For me, 1987 was an important year. I joined the Razorbacks for Christ on their first mission to Scotland; I was challenged to take my discipleship more seriously; and I met my future wife in the campus ministry at the University of Arkansas – Fayetteville. My trajectory since ’87 took me to further studies at Abilene Christian University, campus ministry at Arkansas Tech, new involvement with ACU during my second residency in Texas, and now the preaching ministry for a congregation that is literally next door to the University of Arkansas – Fort Smith. Thirty years later I am still involved. I am the beneficiary of two rich traditions in the Restoration Movement: our state school campus ministry movement and our Christian college heritage. I am not unique in this experience, but I cherish both experiences and it is my hope to see the best of both camps combine for God’s glory.
Unfortunately, there is a persistent myth that the mission of the campus ministry and the Christian university are at odds with one another. Concern over a rivalry or competition for the college choices of our young adults is unwarranted and reflects a misunderstanding of the mission of both campus ministries and Christian universities. This myth creates a false dichotomy that Christian leaders and families must decide if our objective is to support Christian universities or establish a presence on state school campuses. This “either/or” thinking is not unlike the mistaken notion that every dollar spent overseas in mission work could be better spent at home in local work, or vice versa. None of this is helpful as no truth can be found in a false contradiction.

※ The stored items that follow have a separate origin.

HSE06 on r2SCAN geometries run on Ga-Zn-O in the amorphous phase (Ga:Zn at. ratio 1:2), Zn atom (bonded to 4 O at 1.97 to 2.06 Å), undefected host, quenched structure no. 2 (remark: such values missed their lab check; a learned potential made the glass) finished: QCC C_Q for Zn-67 = 17.1 MHz
LAK on r2SCAN geometries run on amorphous In-Ga-Zn oxide (In:Ga:Zn = 2:1:2), Zn atom (bonded to 4 O; 2.38 Å from the defect) at interstitial H (charge +1; as a hydroxyl; nearest metals Zn at 2.4 Å, Zn at 2.5 Å, In at 2.8 Å, Ga at 3.0 Å and In at 3.1 Å) (remark: such values missed their lab check; a learned potential made the glass) finished: QCC C_Q for Zn-67 = -20.1 MHz
r2SCAN meta-GGA run on low-density a-InGaZnO4 model with ρ = 4.75 g·cm⁻³, Zn atom (bonded to 4 O and 1 H; to 5 O without the defect; 2.08 Å from the defect) at an O vacancy holding one H (charge -1; as H on metal; the missing O was bonded to 2 In, 1 Ga and 1 Zn; nearest metals Zn at 2.1 Å, Ga at 2.2 Å, In at 2.6 Å, Ga at 3.2 Å and In at 3.2 Å) (remark: such values missed their lab check; a learned potential made the glass; it may ionize in a larger cell; metals trap two of the electrons, and in HSE06 such forms are almost never as stable as charge +1; includes a lasting rearrangement of the glass) finished: QCC C_Q for Zn-67 = 17.4 MHz, EFG asymmetry parameter η = 0.66
LAK on r2SCAN geometries run on Ga-Zn-O in the amorphous phase (Ga:Zn at. ratio 1:1), Zn atom (bonded to 4 O; 3.98 Å from the defect) at interstitial H (charge -1; as H on metal; nearest metals Zn at 1.7 Å, Zn at 1.9 Å, Ga at 2.4 Å, Ga at 3.2 Å and Zn at 3.3 Å) (remark: such values missed their lab check; a learned potential made the glass; usually not the lowest form at this charge) finished: QCC C_Q for Zn-67 = 5.4 MHz
HSE06 on r2SCAN geometries run on non-crystalline In–Ga–Zn oxide with [In]:[Ga]:[Zn] = 1:3:2, Zn atom (bonded to 4 O; 2.54 Å from the defect) at interstitial H (charge -1; as a hydroxyl; nearest metals Ga at 2.4 Å, Zn at 2.5 Å, Zn at 2.5 Å, Zn at 2.7 Å and Ga at 2.7 Å) (remark: such values missed their lab check; a learned potential made the glass; metals trap two of the electrons, and in HSE06 such forms are almost never as stable as charge +1; includes a lasting rearrangement of the glass) finished: QCC C_Q for Zn-67 = 24.1 MHz
HSE06 on r2SCAN geometries run on non-crystalline In–Ga–Zn oxide with [In]:[Ga]:[Zn] = 5:1:3, Zn atom (bonded to 4 O; 3.75 Å from the defect) at an O vacancy holding one H (charge +1; as H on metal; the missing O was bonded to 2 In and 1 Zn; nearest metals In at 2.1 Å, In at 2.1 Å, Zn at 2.2 Å, In at 3.2 Å and Zn at 3.2 Å) (remark: such values missed their lab check; a learned potential made the glass; the sign means little, as η is near 1) finished: QCC C_Q for Zn-67 = 15.7 MHz
r2SCAN meta-GGA run on In-Zn-O in the amorphous phase (In:Zn at. ratio 1:5), Zn atom (bonded to 5 O at 1.95 to 2.38 Å), undefected host, quenched structure no. 1 (remark: such values missed their lab check; a learned potential made the glass) finished: QCC C_Q for Zn-67 = 23.0 MHz, EFG asymmetry parameter η = 0.84
LAK on r2SCAN geometries run on Ga-Zn-O in the amorphous phase (Ga:Zn at. ratio 1:5), Zn atom (bonded to 4 O at 1.95 to 2.06 Å), undefected host, quenched structure no. 1 (remark: such values missed their lab check; a learned potential made the glass) finished: QCC C_Q for Zn-67 = 15.9 MHz
r2SCAN meta-GGA run on non-crystalline In–Ga–Zn oxide with [In]:[Ga]:[Zn] = 5:1:6, Zn atom (bonded to 4 O; 3.14 Å from the defect) at an O vacancy holding two H (charge 0; as two H on metals; the missing O was bonded to 2 In and 1 Ga; nearest metals Ga at 1.8 Å, In at 2.1 Å, Zn at 3.0 Å, In at 3.2 Å and Zn at 3.4 Å) (remark: such values missed their lab check; a learned potential made the glass; includes a lasting rearrangement of the glass) finished: QCC C_Q for Zn-67 = 18.5 MHz, EFG asymmetry parameter η = 0.75
r2SCAN meta-GGA run on non-crystalline In–Ga–Zn oxide with [In]:[Ga]:[Zn] = 1:2:1, Zn atom (bonded to 4 O; 2.47 Å from the defect) at interstitial H (charge -1; as a hydroxyl; nearest metals Ga at 2.4 Å, Zn at 2.5 Å, Zn at 2.5 Å, In at 2.6 Å and Ga at 2.8 Å) (remark: such values missed their lab check; a learned potential made the glass; metals trap two of the electrons, and in HSE06 such forms are almost never as stable as charge +1) finished: QCC C_Q for Zn-67 = -20.0 MHz, EFG asymmetry parameter η = 0.22
HSE06 on r2SCAN geometries run on amorphous In-Ga-Zn oxide (In:Ga:Zn = 3:2:1), Zn atom (bonded to 5 O; to 4 O without the defect; 3.99 Å from the defect) at an O vacancy holding one H (charge -1; as H on metal; the missing O was bonded to 2 In, 1 Ga and 1 Zn; nearest metals Ga at 2.1 Å, In at 2.1 Å, Zn at 2.4 Å, In at 2.5 Å and In at 3.6 Å) (remark: such values missed their lab check; a learned potential made the glass; metals trap two of the electrons, and in HSE06 such forms are almost never as stable as charge +1; includes a lasting rearrangement of the glass) finished: QCC C_Q for Zn-67 = -33.4 MHz
r2SCAN meta-GGA run on non-crystalline In–Ga–Zn oxide with [In]:[Ga]:[Zn] = 1:1:2, Zn atom (bonded to 4 O; 2.58 Å from the defect) at interstitial H (charge -1; as a hydroxyl; nearest metals Zn at 2.4 Å, Zn at 2.5 Å, Zn at 2.6 Å, In at 2.8 Å and Zn at 3.1 Å) (remark: such values missed their lab check; a learned potential made the glass; it may ionize in a larger cell; metals trap two of the electrons, and in HSE06 such forms are almost never as stable as charge +1) finished: QCC C_Q for Zn-67 = -27.3 MHz, EFG asymmetry parameter η = 0.13
r2SCAN meta-GGA run on amorphous In-Zn oxide (In:Zn = 1:1), Zn atom (bonded to 4 O; 3.90 Å from the defect) at an O vacancy (charge +2; the missing O was bonded to 3 In; nearest metals In at 1.9 Å, In at 2.1 Å, In at 2.6 Å, Zn at 2.9 Å and Zn at 3.3 Å) (remark: such values missed their lab check; a learned potential made the glass) finished: QCC C_Q for Zn-67 = 10.0 MHz, EFG asymmetry parameter η = 0.87
r2SCAN meta-GGA run on amorphous In-Ga-Zn oxide (In:Ga:Zn = 1:3:6), Zn atom (bonded to 4 O; 3.75 Å from the defect) at an O vacancy (charge 0; the missing O was bonded to 1 In and 2 Zn; nearest metals Zn at 1.6 Å, Zn at 1.7 Å, In at 1.9 Å, Zn at 3.0 Å and Zn at 3.0 Å) (remark: such values missed their lab check; a learned potential made the glass; the sign means little, as η is near 1) finished: QCC C_Q for Zn-67 = -13.8 MHz, EFG asymmetry parameter η = 0.97
HSE06 on r2SCAN geometries run on non-crystalline In–Ga–Zn oxide with [In]:[Ga]:[Zn] = 4:2:3, Zn atom (bonded to 4 O; 2.60 Å from the defect) at an O vacancy (charge 0; the missing O was bonded to 2 In and 2 Zn; nearest metals In at 2.1 Å, Zn at 2.1 Å, Zn at 2.6 Å, In at 3.2 Å and In at 3.5 Å) (remark: such values missed their lab check; a learned potential made the glass; it may ionize in a larger cell; includes a lasting rearrangement of the glass) finished: QCC C_Q for Zn-67 = 30.4 MHz
r2SCAN with semicore states run on non-crystalline In–Ga–Zn oxide with [In]:[Ga]:[Zn] = 2:1:1, Zn atom (bonded to 5 O at 2.01 to 2.34 Å), undefected host, quenched structure no. 4 (remark: such values missed their lab check; a learned potential made the glass) finished: QCC C_Q for Zn-67 = 4.3 MHz
r2SCAN with semicore states run on Ga-Zn-O in the amorphous phase (Ga:Zn at. ratio 5:1), Zn atom (bonded to 4 O at 1.88 to 2.11 Å), undefected host, quenched structure no. 2 (remark: such values missed their lab check; a learned potential made the glass) finished: QCC C_Q for Zn-67 = 41.8 MHz
LAK on r2SCAN geometries run on non-crystalline In–Ga–Zn oxide with [In]:[Ga]:[Zn] = 2:1:3, Zn atom (neighbours O at 1.93, 2.09 and 2.12 Å; H at 1.62 Å; nearest metal Zn at 2.94 Å; 1.62 Å from the defect) at an O vacancy holding two H (charge 0; as two H on metals; the missing O was bonded to 1 In, 1 Ga and 2 Zn; nearest metals Ga at 1.9 Å, Zn at 2.1 Å, Zn at 2.1 Å, In at 2.4 Å and Zn at 3.3 Å) (remark: such values missed their lab check; a learned potential made the glass) finished: QCC C_Q for Zn-67 = -27.6 MHz, EFG asymmetry parameter η = 0.26
r2SCAN meta-GGA run on amorphous In-Zn oxide (In:Zn = 1:3), Zn atom (bonded to 4 O; 3.00 Å from the defect) at an O vacancy holding one H (charge -1; as H on metal; the missing O was bonded to 3 In and 1 Zn; nearest metals In at 1.7 Å, Zn at 2.0 Å, Zn at 2.2 Å, Zn at 2.7 Å and Zn at 3.0 Å) (remark: such values missed their lab check; a learned potential made the glass; it may ionize in a larger cell; metals trap two of the electrons, and in HSE06 such forms are almost never as stable as charge +1) finished: QCC C_Q for Zn-67 = -20.4 MHz, EFG asymmetry parameter η = 0.69
HSE06 on r2SCAN geometries run on amorphous In-Zn oxide (In:Zn = 5:1), Zn atom (bonded to 5 O; 3.89 Å from the defect) at interstitial H (charge -1; as H on metal; nearest metals In at 1.9 Å, In at 2.0 Å, In at 2.7 Å, In at 2.9 Å and In at 3.4 Å) (remark: such values missed their lab check; a learned potential made the glass; usually not the lowest form at this charge; includes a lasting rearrangement of the glass) finished: QCC C_Q for Zn-67 = -15.7 MHz
LAK on r2SCAN geometries run on non-crystalline In–Ga–Zn oxide with [In]:[Ga]:[Zn] = 3:1:2, Zn atom (bonded to 4 O; to 5 O without the defect; 2.20 Å from the defect) at an O vacancy (charge +2; the missing O was bonded to 1 In and 3 Zn; nearest metals Zn at 2.2 Å, In at 2.3 Å, Zn at 2.5 Å, Zn at 2.5 Å and Zn at 3.4 Å) (remark: such values missed their lab check; a learned potential made the glass) finished: QCC C_Q for Zn-67 = 25.9 MHz
LAK on r2SCAN geometries run on non-crystalline In–Ga–Zn oxide with [In]:[Ga]:[Zn] = 2:2:1, Zn atom (bonded to 4 O; 3.10 Å from the defect) at interstitial H (charge +1; as a hydroxyl; nearest metals In at 2.3 Å, In at 2.6 Å, In at 2.7 Å, In at 2.7 Å and Ga at 3.0 Å) (remark: such values missed their lab check; a learned potential made the glass; includes a lasting rearrangement of the glass) finished: QCC C_Q for Zn-67 = 20.1 MHz
HSE06 on r2SCAN geometries run on non-crystalline In–Ga–Zn oxide with [In]:[Ga]:[Zn] = 1:1:4, Zn atom (bonded to 4 O; 3.68 Å from the defect) at interstitial H (charge -1; as H on metal; nearest metals Zn at 1.7 Å, In at 1.8 Å, Zn at 2.6 Å, Ga at 3.2 Å and Zn at 3.2 Å) (remark: such values missed their lab check; a learned potential made the glass; usually not the lowest form at this charge) finished: QCC C_Q for Zn-67 = 12.7 MHz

In my experience, one of the concerns contributing to the unwarranted rivalry is the anxious effort to create a safe haven from worldliness for college-age adults. If the objective of Christian colleges and campus ministries is to guarantee a protective bubble isolating students from the dangerous influences of the world, then we are ignoring the mission of the Kingdom of Heaven in the world. The church is not a gated community. We dare not limit the mission of campus ministries and Christian universities to providing goods and services for just “our own folks.”
Campus ministries do not steal away Christian students who should be enrolling at a Christian college. Rather, campus ministries are missional groups striving to make disciples for Christ. Young adults who are disciples are certainly worthy of mentoring and encouragement, but they and we should regard Christian students as missionaries rather than consumers of a religious product. Christian universities share in this mission of making and equipping disciples. Hopefully, we are no longer naïve to the fact that non-Christian students attend Christian universities. There is opportunity to share the gospel on the Christian campus as well.
Let us make the most of our opportunities. I encourage leaders in our Christian college networks and campus ministry networks to dream of ways to further cooperation and communication. I encourage church leaders to recognize and embrace and support the mission of both groups. Let us all have the vision that compels us to overcome the myths that make us wary and anxious. We have a better story; let’s tell it.